To quote Tony Blair’s now famous phrase, ‘we cannot continue to work like this’. The very clear analysis provided by our authors of the various functions of this Council makes it possible to identify these dysfunctions in a way that is fruitful for the reforms they call for.
I would like to thank our two authors for resisting the temptation to make sensational proposals and instead seeking to mark out the boundaries of what is reasonable in the three areas they have chosen: the establishment of rules of procedure, the revitalisation of the ‘general affairs’ function of the Council of Ministers and the redefinition of the role of the Presidency. In the same spirit, their work is peppered with welcome common-sense observations, such as the futility of cluttering the agenda with issues that are bound to end in spectacular failure, or the danger of an overly theological approach to the opposition between intergovernmental and Community action, which the entire history of the European Council invites us to move beyond. Provided, that is, that the Commission is allowed to play the full role assigned to it by the founders of Europe. It is indeed the Commission that can both ensure continuity of action and propose innovations or steps forward.
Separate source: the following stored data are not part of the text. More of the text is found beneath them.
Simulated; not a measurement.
{"formula": "Zr2IrGe", "space_group": "P2_1/m", "property": "electric field gradients and quadrupole couplings", "method": {"name": "r²SCAN", "program": "our DFT code", "known_error": "In our tests on 74 crystals, 83 quadrupole couplings of various elements lay typically 10% from the measured ones, and within 25% four times in five, though small ones can be far off."}, "notes": ["The gradients are for atoms at rest. Vzz is the tensor's principal value of largest size. A coupling is the size of eQVzz/h, for the isotope's tabulated quadrupole moment Q (Stone, IAEA, INDC(NDS)-0833, 2021). A site's number counts its element's sites in the structure's order. The gradients are calculated with harder PAW data than usual, which can change the gradients at elements other than Ir by about a tenth.", "Spin–orbit coupling is left out, which can move the gradients at and beside Ir. In our tests it moved some heavy elements' by next to nothing, and Bi's in Bi₂Se₃ by over half.", "The gradient at Ir is less sure than the known error says. In our repeats of gradients over 0.3 × 10²¹ V/m² that passed our other checks, our DFT code's and VASP's sizes differed by over a quarter at 17 of 48 sites of Ni and 12 of 44 of Ir, against 4% of all others."], "caution": "Some of these results are doubtful; see the notes after them.", "values": {"sites": {"Zr1": {"Vzz_1e21_V_per_m2": -4.02, "asymmetry": 0.27, "isotope": "91Zr", "quadrupole_coupling_size_MHz": 17.1, "highest_NQR_line_MHz": 5.06}, "Zr2": {"Vzz_1e21_V_per_m2": 1.44, "asymmetry": 0.85, "isotope": "91Zr", "quadrupole_coupling_size_MHz": 6.14, "highest_NQR_line_MHz": 1.66}, "Ge": {"Vzz_1e21_V_per_m2": -3.51, "asymmetry": 0.78, "isotope": "73Ge", "quadrupole_coupling_size_MHz": 16.6, "highest_NQR_line_MHz": 2.63}}}, "structure": {"cell": {"a": 5.447, "b": 3.982, "c": 7.605, "beta": 111.3}, "sites": [["Zr", "2e", 0.2047, 0.25, 0.4389], ["Zr", "2e", 0.2254, 0.25, 0.9136], ["Ir", "2e", 0.6627, 0.25, 0.2897], ["Ge", "2e", 0.6776, 0.25, 0.7934]], "relaxed_in": "r²SCAN", "starting_structure": "a calculated one from the Alexandria database"}, "ground_state": {"method": "r²SCAN", "program": "our DFT code", "energy_above_hull_meV_per_atom": 23, "magnetic_order": "none"}, "notes_on_the_results": {"notes": ["By Löwdin's projections, Ir's d orbitals hold 7.94 electrons, and dxy + dx²−y² − (dxz + dyz)/2 − dz² is −0.08, with z along the axis of Vzz. These counts move charge from anions to cations, so they compare only between sites with like neighbours, and to about 0.03 electron. A positive imbalance makes Vzz more positive, but uneven p orbitals, which aren't counted, often outweigh it.", "At Zr1, Zr2 and Ge, a coarser mesh of k-points may change the gradient by up to a quarter, or by 0.04 × 10²¹ V/m² where it is small.", "Where the asymmetry is near 1, Vzz's sign and axis say little."]}, "run_times": {"this_property": ["Our DFT code, r²SCAN single point with electric field gradients, 2 runs (8 atoms, 800 eV cutoff): 59 s (1,200 k-points) and 95 s (2,592 k-points) on 16 vCPUs (AMD EPYC).", "Our DFT code, r²SCAN single point (8 atoms, 616 k-points): 13 s on 16 vCPUs (AMD EPYC).", "Together these used 45 vCPU-minutes."]}}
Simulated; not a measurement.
{"formula": "Ba2Ru3O10", "space_group": "C2/m", "property": "lattice thermal conductivity", "of": {"temperature_K": 300}, "method": {"name": "harmonic phonons by finite displacements in r²SCAN", "program": "Our DFT code for the forces and phonopy 4.13 for the interpolation, with our own scripts for the force constants and sums", "known_error": "In our tests of r²SCAN, 11 of 136 crystals with a measured structure had an imaginary mode, and in 7 crystals whose lowest mode was at 20i to 73i cm⁻¹, VASP's lay within 9 cm⁻¹ of it."}, "notes": ["Wavevectors q are in the reciprocal axes of the conventional cell.", "The remaining notes are on the crystal's structure and ground state.", "r²SCAN can choose the wrong magnetic order, or give one to a crystal that really has none."], "caution": "Some of these results are doubtful; see the notes after them.", "values": {"conductivity_W_per_m_K": null}, "structure": {"cell": {"a": 11.756, "b": 5.762, "c": 6.516, "beta": 104.77}, "sites": [["Ba", "4i", 0.3274, 0, 0.8476], ["Ru", "2a", 0, 0, 0], ["Ru", "4h", 0, 0.2362, 0.5], ["O", "4i", 0.1232, 0, 0.5428], ["O", "4i", 0.1584, 0, 0.088], ["O", "4i", 0.3939, 0, 0.4663], ["O", "8j", 0.0106, 0.2492, 0.8026]], "relaxed_in": "r²SCAN", "starting_structure": "a calculated one from the Open Quantum Materials Database"}, "ground_state": {"method": "r²SCAN", "program": "our DFT code", "energy_above_hull_meV_per_atom": 61, "magnetic_order": "antiferromagnetic"}, "notes_on_the_results": {"notes": ["No conductivity was calculated, since the Boltzmann equation needs every phonon to be real.", "With so small a gap the electrons are smeared by 0.15 eV, as a metal's are, which can put some of them across it.", "There are imaginary modes at 4 of the 6 wavevectors that were calculated. The lowest calculated mode is 70i cm⁻¹ at q = (1/2, 1/2, 0). It has 71% of its kinetic energy on Ru and 27% on O, and moves the atoms mostly along c. O moves furthest. So the crystal would distort at 0 K, unless zero-point motion prevents it. Heat can make such a structure stable, which harmonic phonons can't show.", "The remaining notes are on the crystal's structure and ground state.", "Another structure of this formula, one built by analogy with a form of Ba₂Os₃O₁₀, in space group C2/m too but with its atoms arranged differently, lies 36 meV per atom below the crystal.", "Against the structure on which the magnetic orders were first compared, the lowest one's relaxation strains the crystal by up to 3.4% and shifts atoms by up to 0.10 Å.", "Without a U, the gap in r²SCAN of a compound with moments on an open d shell can be several times too narrow.", "The ground state leaves out spin–orbit coupling, which is strong on Ru, and can change or remove the moments, and with them the order and any gap."]}, "run_times": {"this_property": ["Our DFT code, r²SCAN single point, 122 runs (spin-polarised): from 94 s (30 atoms, 96 k-points) to 4.4 min (60 atoms, 48 k-points) on 16 vCPUs (AMD EPYC), summing to 6.1 h.", "phonopy, phonon spectrum and thermal properties from given force constants (15 atoms): 2 s on 4 vCPUs (AMD EPYC).", "phonopy, phonon density of states from given force constants (15 atoms): 2 s on 4 vCPUs (AMD EPYC).", "Together these used 98 vCPU-hours."]}}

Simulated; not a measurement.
{"formula": "ScHfCoRu", "space_group": "P4mm", "property": "magnetic ground state among collinear orders", "method": {"name": "r²SCAN", "program": "dft", "known_error": "On metals of V to Ni other than oxides and halides in our tests, it told rightly whether a magnet has a net moment or is an antiferromagnet in 82 of 96, made strong magnets' net moments 14% too large on average, and gave moments to 13 of 22 that have no magnetic order. Its competing phases and elements may have used any of our builds. Put on one zero, their energies agreed within 0.13 meV per atom in nine of ten, but about one magnetic run in fifty ended in another state."}, "notes": ["The moments are spins alone, and a site's is that within a sphere whose radius is about 0.4 of its atom's shortest bond.", "The values with spin–orbit coupling rest on a further run, with no atom moved and the spins started along c. All the others leave it out.", "r²SCAN puts the magnetic metals Cr, Fe and Co too low in energy beside many of their compounds, so one that has been made can seem unstable, most of all where that element is among its competing phases.", "Plain r²SCAN's moments in the antiferromagnetic metals that we tested were about right where the measured ones are large, but 1 to 2 μB too high where those are about 2 μB or less. Plain r²SCAN also gives moments, small or large, to many metals that have no magnetic order."], "caution": "Some of these results are doubtful; see the notes after them.", "structure": {"cell": {"a": 3.202, "c": 6.313}, "sites": [["Sc", "1a", 0, 0, 0], ["Hf", "1a", 0, 0, 0.4962], ["Co", "1b", 0.5, 0.5, 0.2546], ["Ru", "1b", 0.5, 0.5, 0.742]], "relaxed_in": "r²SCAN", "starting_structure": "a calculated one from the Alexandria database"}, "values": {"magnetic_order": "antiferromagnetic", "kind_of_order_is_decided_in_this_method": false, "net_moment_μB_per_formula_unit": 0.0, "site_moments_μB": {"Sc": [0.13, -0.13], "Hf": [0.12, -0.12], "Co": [1.19, -1.19]}, "with_spin_orbit": {"sizes_of_spin_moments_μB": {"Co": 1.21}}, "without_it_on_the_same_k_points": {"sizes_of_spin_moments_μB": {"Co": 1.21}}, "list_of_orders": [{"order": "parallel spins", "energy_meV_per_magnetic_atom": 0}, {"order": "the ground state's order (spins opposed in none of the Co–Co pairs at 3.19 Å, all at 6.35 Å and none at 6.38 Å)", "energy_meV_per_magnetic_atom": 5.4}, {"order": "spins opposed in half of the Co–Co pairs at 3.19 Å, none at 6.35 Å and none at 6.38 Å", "energy_meV_per_magnetic_atom": 52}, {"order": "spins opposed in 1/4 of the Co–Co pairs at 3.19 Å, none at 6.35 Å and half at 6.38 Å", "energy_meV_per_magnetic_atom": 66}, {"order": "spins opposed in all of the Co–Co pairs at 3.19 Å, none at 6.35 Å and none at 6.38 Å", "energy_meV_per_magnetic_atom": 138}]}, "ground_state": {"method": "r²SCAN", "program": "dft", "energy_above_hull_meV_per_atom": 14}, "notes_on_the_results": {"notes": ["By their coarse meshes of k-points, the list's energies can be several meV off.", "The magnetic order is undecided, since the lowest states are too close to rank with confidence. One of them has a net moment of 0.4 μB per formula unit, and the values are for another. Spins are parallel out to 4.53 Å, and opposed in all of the Co–Co pairs at 6.31 Å and in none at 6.40 Å. The spins form alternating (001) layers, 6.3 Å apart.", "This is the lowest state found from eight collinear starts. The list's distances and energies, per Co, are from rougher runs with fewer k-points, on the structure relaxed from parallel spins. With the two compared states relaxed and with the full k-points, this state lies 2.4 meV per Co below parallel spins. The list leaves out further states, from +80 up."]}}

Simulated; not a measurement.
{"formula": "Sr2Pd3Ge4Si", "space_group": "P-4m2", "property": "Bader charges", "method": {"name": "r²SCAN, with Bader's analysis of the density", "program": "our DFT code", "known_error": "In our tests on over 100 crystals, our DFT code's and VASP's mean charges of an element differed by 0.01 e in the median, and by about 0.3 e at most, in perchlorates, where our DFT code's match a calculation with all the electrons."}, "notes": ["Sites are numbered by element in the order of the structure's list, and are given only where an element's atoms differ by 0.05 e or more.", "A Bader charge is not an oxidation state: in a salt it's usually smaller, and in an alloy it also counts how the atoms share the space.", "Our own script averages the atoms' charges, and gives any maximum of the density on a bond between two like atoms of a non-metal or metalloid to those atoms.", "Electrons between the atoms, as in an electride, count as an atom's unless the density has a maximum there."], "values": {"mean_charges_e": {"Sr": 1.4, "Pd": -0.74, "Ge": -0.11, "Si": -0.13}, "charges_of_unlike_sites_e": {"Pd1": -0.6, "Pd2": -0.81, "Ge1": 0.03, "Ge2": 0.03, "Ge3": -0.24}, "mean_basin_volumes_Å3": {"Sr": 18.1, "Pd": 21.5, "Ge": 19.3, "Si": 19.7}}, "structure": {"cell": {"a": 4.32, "c": 10.599}, "sites": [["Sr", "2g", 0, 0.5, 0.2526], ["Pd", "1a", 0, 0, 0], ["Pd", "2g", 0, 0.5, 0.6272], ["Ge", "1c", 0.5, 0.5, 0.5], ["Ge", "1d", 0, 0, 0.5], ["Ge", "2g", 0, 0.5, 0.8641], ["Si", "1b", 0.5, 0.5, 0]], "relaxed_in": "r²SCAN", "starting_structure": "a calculated one from the Alexandria database"}, "ground_state": {"method": "r²SCAN", "program": "our DFT code", "energy_above_hull_meV_per_atom": 79, "magnetic_order": "none"}, "run_times": {"this_property": ["Our DFT code, r²SCAN single point with Bader charges (10 atoms, 432 k-points): 34 s on 4 vCPUs (AMD EPYC)."]}}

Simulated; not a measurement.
{"material": "amorphous Si₃₈Sr₃₁Mg₂₂La₉ oxynitride with 7% N", "family": "silicate, aluminate and oxynitride glasses", "design": {"Al": 0, "Mg": 22, "Sr": 31, "La": 9, "Y": 0, "Sc": 0, "Ta": 0, "Ti": 0, "nitrogen": 7}, "nominal_atomic_percent": {"Si": 15.99, "Sr": 13.04, "Mg": 9.26, "La": 3.79, "O": 53.87, "N": 4.05}, "method": "A learned potential (a NEP fitted to r²SCAN) cooled 16 melts of about 400 atoms from 3689 K at 7 K/ps in LAMMPS. Anions were kept from pairing in the melts, and any percentage of N in the name is of the anions. The densities and neighbours are the potential's, at 300 K, over the 16 that stayed amorphous. The mean coordination counts the anions around a cation, which lie within 3.2 Å of La, 2.7 Å of Mg, 2.1 Å of Si and 3.3 Å of Sr, or 0.1 Å more for nitrogen. The neighbours are counted in the same way. The rest are means over small cells, which the potential quenched faster. r²SCAN in the DFT code relaxed the atoms without spin, in a cell whose volume the potential had set, and HSE06 was run on the result. A gap lies between a cell's highest filled and lowest empty levels at Γ, so tail and defect states count. The formation energy is from the elements' crystals and O₂ and N₂ molecules, with no correction. The quench is many orders of magnitude faster than any real melt's, and the glass has no hydrogen or pores, so a deposited film may be denser or lighter. This composition may crystallise, unmix or lose nitrogen when it is really melted.", "check_against_measurements": {"summary": "This method's density was compared with 56 measurements on bulk silicate, aluminate and oxynitride glasses, of which 23 were new after the potential's last refit. It was 4% low on average and 11% low at worst, in the only glass with Ta, and a change between two glasses was off by 3.7% (root mean square). Only one glass had Ti, and every one with nitrogen also had Mg, Sr, Sc, Y or La. The number density is the same quantity over the known mean mass, so it has the same errors. No deposited film was compared, and nor was any gap, formation energy or coordination number.", "properties": {"density": {"bar": "met", "least_change_taken_as_resolved": "8%"}, "number density": {"bar": "met", "least_change_taken_as_resolved": "8%"}}}, "density_g_per_cm3": {"mean": 3.756, "standard_error": 0.009}, "atoms_per_nm3": {"mean": 69.382, "standard_error": 0.148}, "mean_coordination": {"mean": 5.361, "standard_error": 0.011}, "formation_energy_ev_per_atom": {"mean": -3.009, "standard_error": 0.005}, "r2scan_gap_ev": {"mean": 3.383, "standard_error": 0.075}, "hse06_gap_ev": {"mean": 4.267, "standard_error": 0.089}, "each_glass_density_g_per_cm3": [3.756, 3.696, 3.739, 3.707, 3.788, 3.767, 3.77, 3.754, 3.736, 3.806, 3.751, 3.727, 3.833, 3.786, 3.72, 3.766], "neighbours": {"La": {"O": {"number": 6.574, "distance_angstrom": 2.562}, "N": {"number": 0.384, "distance_angstrom": 2.659}}, "Mg": {"O": {"number": 4.371, "distance_angstrom": 2.053}, "N": {"number": 0.265, "distance_angstrom": 2.167}}, "Si": {"O": {"number": 3.491, "distance_angstrom": 1.646}, "N": {"number": 0.509, "distance_angstrom": 1.708}}, "Sr": {"O": {"number": 6.677, "distance_angstrom": 2.673}, "N": {"number": 0.407, "distance_angstrom": 2.862}}}, "small_cells": {"asked": 6, "relaxed": 6, "with_hse06": 6, "whose_relaxation_ended_early": 0, "with_crystalline_order": 0}, "run_times": ["a learned potential's quench at 7 K/ps in LAMMPS, 4 melts to a run, 4 runs (399 to 402 atoms): 2,130 to 3,711 s each on 4 vCPUs (AMD EPYC).", "a learned potential's quench of 6 small cells in LAMMPS (79 atoms): 221 s on 4 vCPUs (AMD EPYC).", "r²SCAN relaxation, 6 runs (76 to 80 atoms): 43 to 130 s each on 16 vCPUs (Intel Xeon).", "r²SCAN single point, 6 runs (76 to 80 atoms): 6 to 19 s each on 16 vCPUs (AMD EPYC, Intel Xeon).", "HSE06 single point, 6 runs (76 to 80 atoms): 26 to 40 s each on 16 vCPUs (Intel Xeon)."]}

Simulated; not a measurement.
{"formula": "Mg2InAl", "space_group": "Pmmm", "property": "relaxed structure and formation energy", "method": {"name": "r²SCAN", "program": "dft", "known_error": "On alloys and other crystals with few anions or none in our tests, it missed measured formation enthalpies by 0.05 eV per atom and volumes by 1.5% on average. Its competing phases and elements may have used any of our builds. Put on one zero, their energies agreed within 0.13 meV per atom in nine of ten, but about one magnetic run in fifty ended in another state."}, "notes": ["A learned potential took the relaxation's first steps, and DFT finished it. No distortion of lower symmetry was looked for, except any that an order of spins or orbitals brings, so the crystal may be unstable against one.", "The hull is built from a list of measured and predicted phases of these elements, in the same method. Most of those were relaxed by a learned potential and then loosely by DFT, which in a few left the potential's cell as it was.", "The states at the Fermi level are averaged over about 0.1 eV.", "The formation energy is relative to hcp Mg, tetragonal In and fcc Al.", "Our list of phases has no other structure of this formula, so none was compared."], "values": {"formation_energy_eV_per_atom": -0.048, "energy_above_hull_meV_per_atom": 49, "cohesive_energy_eV_per_atom": 2.4, "band_gap_eV": 0.0, "states_at_fermi_level_per_eV_per_atom": 0.36, "unenhanced_sommerfeld_coefficient_mJ_per_K2_per_mol_of_atoms": 0.85, "density_g_per_cm3": 3.81, "volume_Å3_per_atom": 20.73, "magnetic_order": "none", "dimensions_of_bonding": 3, "is_polar": false, "nearest_neighbours_Å": {"Mg–Mg": 2.97, "Mg–Al": 3.04, "In–Al": 3.1}, "neighbours": {"Mg": "4 Mg (1 at 2.97, 2 at 3.10 and 1 at 3.23 Å), 4 Al at 3.04 Å and 4 In at 3.11 Å [cuboctahedron]", "In": "2 Al at 3.10 Å, 2 In at 3.10 Å and 8 Mg at 3.11 Å [cuboctahedron]", "Al": "8 Mg at 3.04 Å, 2 In at 3.10 Å and 2 Al at 3.10 Å [cuboctahedron]"}, "lowest_mixture_of_other_formulas": [{"formula": "Mg2In", "space_group": "P-62m", "share_of_atoms": 0.75, "formation_energy_eV_per_atom": -0.13, "structure_is_from": "the Materials Project"}, {"formula": "Al", "share_of_atoms": 0.25}], "energy_above_that_mixture_meV_per_atom": 49}, "structure": {"cell": {"a": 3.105, "b": 4.307, "c": 6.202}, "sites": [["Mg", "2q", 0, 0, 0.2607], ["In", "1f", 0.5, 0.5, 0], ["Al", "1h", 0.5, 0.5, 0.5]], "relaxed_in": "r²SCAN", "before_relaxation": {"source": "a calculated one from the Alexandria database", "space_group": "Pmmm", "cell": {"a": 3.129, "b": 4.334, "c": 6.276}, "sites": [["Mg", "2q", 0, 0, 0.2617], ["In", "1f", 0.5, 0.5, 0], ["Al", "1h", 0.5, 0.5, 0.5]]}}, "notes_on_the_results": {"notes": ["No lower state came from starting with parallel or opposed spins."]}, "run_times": {"relaxation_and_ground_state": ["The learned potential PET-MAD, first guess at the structure, which DFT may not use (4 atoms): 8 s on 4 vCPUs (Intel Xeon).", "r²SCAN single point, 9 runs: from 9 s (4 atoms, 384 k-points, light settings) to 19 s (8 atoms, 192 k-points, spin-polarised, light settings) on 4 vCPUs (Intel Xeon), summing to 2.2 min.", "r²SCAN relaxation (4 atoms, 490 k-points, 5 steps): 14 s on 4 vCPUs (Intel Xeon).", "r²SCAN relaxation (4 atoms, 2,574 k-points, 6 steps): 18 s on 16 vCPUs (Intel Xeon).", "r²SCAN single point with band energies (4 atoms, 540 k-points, bands at 438 k-points): 22 s on 4 vCPUs (Intel Xeon).", "Together these used 16 vCPU-minutes."]}}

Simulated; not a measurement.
{"formula": "BeZnSi2P4", "space_group": "I-4", "property": "point defect", "of": {"defect": "interstitial H"}, "method": {"name": "HSE06 supercell at one k-point, with the atoms held where r²SCAN left them after a search in PBEsol, and corrected for its size", "program": "VASP 6.6.1, with our DFT code for the band gap and the permittivities, and pydefect 0.10.1 for the correction", "known_error": "Hydrogen's levels were 0.09 eV from measured ones on average in eight semiconductors."}, "notes": ["Charges from +1 to −1 were calculated, in a supercell of 48 atoms whose images lie 9.8 Å apart. There, at one mean-value k-point, away from Γ, VASP relaxed ten defect structures with PBEsol, and then, with r²SCAN, the best at each charge that the defect held. A relaxation stops, often at its first step in the second functional, once it is predicted to gain under 4 meV more in the first or 8 meV in the second, and that gain is counted. One that runs out of steps may have up to 50 meV left. The size correction (after Kumagai and Oba) uses a static permittivity of 10.5 to 10.8 by axis.", "Only its likeliest places were calculated, so a lower one may have been missed. Only the nearest neighbours are listed, so longer bonds may be left out.", "The remaining notes are on the crystal's structure and ground state.", "The gap in r²SCAN is typically 20 to 30% too narrow, by our tests."], "values": {"host_band_gap_eV": 1.97, "stable_charges": [1, -1], "transition_levels": [{"charges": "+1/-1", "above_valence_band_eV": 1.36, "below_conduction_band_eV": 0.61}]}, "structure": {"cell": {"a": 5.242, "c": 10.356}, "sites": [["Be", "2a", 0, 0, 0], ["Zn", "2c", 0, 0.5, 0.25], ["Si", "2b", 0, 0, 0.5], ["Si", "2d", 0, 0.5, 0.75], ["P", "8g", 0.2372, 0.2519, 0.8803]], "relaxed_in": "r²SCAN", "starting_structure": "a calculated one from the Open Quantum Materials Database"}, "ground_state": {"method": "r²SCAN", "program": "our DFT code", "energy_above_hull_meV_per_atom": 10, "magnetic_order": "none"}, "notes_on_the_results": {"notes": ["VASP then ran HSE06 on three of the defect's structures and on the perfect cell, with the atoms held. Those are the states that were stable in r²SCAN or might become so, and the hybrid hasn't tested any other charge. The valence-band top is the perfect cell's highest level, moved by r²SCAN's step from its k-point to the true top, and the gap of 2.0 eV is HSE06's by our DFT code.", "As the Fermi level rises through the gap, the defect's charge goes from +1 to −1. (+1/−1) lies 1.36 eV above the valence-band top and 0.61 eV below the conduction-band bottom. It takes more than one electron at once (negative U), and there the charge 0 lies 0.56 eV higher by a hydrogen-like estimate.", "Counting from the valence-band top, the study from r²SCAN's energies, in the same gap, has (+1/−1) at 1.36 eV.", "At a charge of +1, it has 1 P at 1.40 Å. At a charge of −1, it has 1 Si at 1.59 Å."]}, "run_times": {"this_property": ["Our DFT code, r²SCAN single point (8 atoms, 75 k-points): 6 s on 4 vCPUs (AMD EPYC).", "Our DFT code, HSE06 single point with band energies (8 atoms, 75 k-points, bands at 4 k-points): 61 s on 16 vCPUs (AMD EPYC).", "Our DFT code, r²SCAN single point with band energies (8 atoms, 128 k-points, bands at 4 k-points): 9 s on 4 vCPUs (AMD EPYC).", "Our DFT code, r²SCAN DFPT Γ-point phonons, permittivity and Born charges with their ground state (8 atoms, 5×5×5 k-mesh, further k-points of its own for the field's response): 15 s on 16 vCPUs (AMD EPYC).", "pydefect, finite-size charge corrections, 12 runs: 3 s each on 4 vCPUs (AMD EPYC), summing to 36 s.", "Its runs, timed or not, include those on the perfect crystal, and the semilocal search for the defect's structures."]}}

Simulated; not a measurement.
{"formula": "Ga2GeS", "space_group": "I-42d", "property": "Bader charges", "method": {"name": "r²SCAN, with Bader's analysis of the density", "program": "our DFT code", "known_error": "In our tests on over 100 crystals, our DFT code's and VASP's mean charges of an element differed by 0.01 e in the median, and by about 0.3 e at most, in perchlorates, where our DFT code's match a calculation with all the electrons."}, "notes": ["A Bader charge is not an oxidation state: in a salt it's usually smaller, and in an alloy it also counts how the atoms share the space.", "Our own script averages the atoms' charges, and gives any maximum of the density on a bond between two like atoms of a non-metal or metalloid to those atoms.", "The remaining notes are on the crystal's structure and ground state.", "The gap in r²SCAN is typically 20 to 30% too narrow, by our tests."], "structure": {"cell": {"a": 5.582, "c": 11.331}, "sites": [["Ga", "8d", 0.2438, 0.25, 0.125], ["Ge", "4a", 0, 0, 0], ["S", "4b", 0, 0, 0.5]], "relaxed_in": "r²SCAN", "starting_structure": "a calculated one from the Alexandria database"}, "values": {"mean_charges_e": {"Ga": 0.69, "Ge": -0.42, "S": -0.97}, "mean_basin_volumes_Å3": {"Ga": 17.5, "Ge": 26.0, "S": 27.2}}, "ground_state": {"method": "r²SCAN", "program": "our DFT code", "energy_above_hull_meV_per_atom": 11, "magnetic_order": "none"}, "run_times": {"this_property": ["Our DFT code, r²SCAN single point with Bader charges (8 atoms, 245 k-points): 11 s on 4 vCPUs (AMD EPYC)."]}}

It is the Commission which, as experience shows, can enable the European Council to focus on the essentials and not get bogged down in an agenda that is too busy and unclear for citizens.
With this brief, clear and well-documented study, Notre Europe is proud to make available, on a subject that has been little analysed, ‘the reference document that all those interested in the European institutions have been waiting for’, as is often said, albeit not always so accurately.